Long-Span Pedestrian Bridges in the USA: A Futuristic Approach

Abstract

Pedestrian bridges have historically provided engineers and architects with opportunities to push the envelope in terms of engineering concepts, analysis and design techniques and technology, materials and aesthetics. The challenges they present—from spanning long distances and vibration control to the construction logistics associated with the space being bridged—have led to a plethora of iconic structures. This trend continues today, driven—in addition to the traditional impetus to innovation—by the current focus on sustainability, resilience and the availability of new computational optimization tools. This emphasis invariably results in the economic usage of materials and structural resilience, and this focus is expected to continue to influence the approach to the design of pedestrian bridges in the future.

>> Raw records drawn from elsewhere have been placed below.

DFT results

Task: estimate the DFT (r2SCAN) result for Li2 Na1 Sn2 (I4/mmm, tetragonal).
Answer: ΔH_f -0.30 eV/atom

Task: estimate the r2SCAN+rVV10 result for LiNbO3-type magnesium metastannate.
Answer: ΔH_f -2.38 eV/atom

Q: What does DFT (r2SCAN) give for Ga3 H1 Hf5 (P6₃/mcm, hexagonal)?
A: The ΔH_f is -0.52 eV/atom.

When Ag3 Sb1 (Pmm2) is measured, the formation enthalpy is -0.5199 kJ/mol (powder, EMF).
Task: estimate the DFT (r2SCAN) result for Ag3 Sb1 (Pmm2, orthorhombic).
Answer: ΔH_f 0.12 eV/atom

Q: What does r2SCAN+rVV10 give for RbNaH2 (P4/nmm)?
A: The ΔH_f is -0.27 eV/atom.

Task: estimate the r2SCAN+rVV10 result for Cs₂NaLaBr₆ (cesium sodium lanthanum bromide) (I4/m, tetragonal).
Answer: ΔH_f -2.12 eV/atom

Task: estimate the r2SCAN+rVV10 result for C49 hafnium disilicide.
Answer: ΔH_f -0.59 eV/atom

Task: estimate the DFT (r2SCAN) result for Zr2SnB (P63/mmc).
Answer: ΔH_f -0.67 eV/atom

Task: estimate the r2SCAN+rVV10 result for Cd1 Cs1 Se3 Y1 (Cmcm, orthorhombic).
Answer: ΔH_f -1.61 eV/atom

Q: What does HSE06+D3 give for Br1 I1 Se1 Zn2 (Imm2, orthorhombic)?
A: The ΔH_f is -0.82 eV/atom.

Experiment gives BiF3 (Fm-3m) a formation enthalpy of -910.4 kJ/mol (cubic, 298 K).
Q: What does DFT-PBE give for BiF₃ (bismuth trifluoride) (Fm-3m, cubic)?
A: The ΔH_f is -2.15 eV/atom.

Q: What does DFT (r2SCAN) give for B1 Li1 O4 Ti1 (I-4, tetragonal)?
A: The ΔH_f is -2.81 eV/atom.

This paper presents examples of two box-girder/orthotropic pedestrian bridges designed to optimally meet the challenges posed by their respective site and functional constraints in regions of high seismicity. These bridges are under construction or have recently been completed. Also presented are conceptual studies for a pedestrian bridge at the Los Angeles International Airport (LAX), the design for which was developed using computational structural optimization techniques. Such techniques have already been successfully applied to structures in the aeronautical, automobile and mechanical industries, in which natural force flows are modeled. Two optimization techniques were utilized leading to two unique design solutions.